New research by Mintel into the nation’s fitness habits has found a worrying 30% of Brits admit they rarely or never do any sport or exercise. A quarter of Brits (24%) said they struggle to motivate themselves to exercise on their own, with cost being the number one reason for not using a public leisure centre or swimming pool (24%). One in five blame their lethargy on lack of time to keep fit and as many as 15% admit to feeling uncomfortable going to the gym or swimming pool because they feel too unfit.
Mintel’s research found the nation’s men are more active than women, with just over a quarter (27%) admitting to little or no exercise compared to 34% of women. The study also highlighted young people are less likely to participate in sport and exercise, with almost one in five (19%) admitting they do not do any.

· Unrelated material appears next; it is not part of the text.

Computed values

At the r2SCAN level, Ti in place of Al at the Σ = 5 (310) symmetric tilt grain boundary (tilt axis [001]) in θ-CuAl2 (ground-state solute position, one solute per 0.91 nm² of boundary) shows a shortest Ti-Al distance from the solute of 2.71 Å, a shortest Ti-Cu distance from the solute of 2.93 Å, a Bader charge of the Ti solute of 1.09 e and a Voronoi volume of the Ti solute of 17.3 Å³.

“The research finds that a significant chunk of the population rarely or never exercises,” says Michael Oliver, Senior Leisure Analyst at Mintel. “The leisure centres and swimming pool industry can engage with apathetic consumers in a number of ways; the most obvious way is trial, perhaps by way of offering a reward in return for meeting a challenge (e.g. cycle or run on a machine for two minutes) or simply bringing exercise machines to places where people go in large numbers, such as a shopping centre or high street. Alternatively, they could consider utilising mobile facilities and taking them into the heart of neighbourhoods.”

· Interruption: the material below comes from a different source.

Within HSE06 + SOC, the Ge–AlP0.5As0.5 heterointerface, (110) orientation, at the in-plane lattice constant of GaAs is found to have a band offset VBM(Ge) − VBM(AlAs0.5P0.5) of 1.43 eV, a computed band gap Eg of Ge of 0.711 eV and a computed band gap Eg of AlP0.5As0.5 of 2.00 eV.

While a core group of the nation are not exercising, outdoor exercise remains very appealing for those that like to keep fit. 16% said they often ride a bike outdoors for exercise, 14% enjoy running or jogging outdoors and 4% prefer doing watersports such as surfing, sailing and rowing.
Exercising in the comfort of our homes also proved to be a popular option. A quarter of Brits (23%) exercise at home – using weights, workout videos and following computer game workouts. Additionally, the importance of technology in keeping fit was also identified – one in twenty (6%) use a health and fitness mobile app.
“A number of factors work to drive home exercise, including self-consciousness, cost and convenience,” says Michael. “Many people tend to be self-conscious about their bodies, so the opportunity to work out in the privacy of their own home is a strong pull. Additionally, if they are parents, it also means they do not have to make childcare arrangements. Cost is a factor because once some home exercise equipment has been purchased; there is no ongoing monthly expenditure.
A number of factors work to drive home exercise, including self-consciousness, cost and convenience
“Outdoor exercise also represents a major competitor to the fitness industry with the main advantage that after initial investment in equipment – whether it’s a pair of trainers or a bicycle – there is little in the way of regular ongoing outlay,” adds Michael.
People living in Yorkshire and Humberside were found to be the biggest non-fitness culprits, with 34% admitting to doing little or no exercise. London boasts the highest level of fitness participation, with just a fifth (21%) admitting they rarely or never exercise.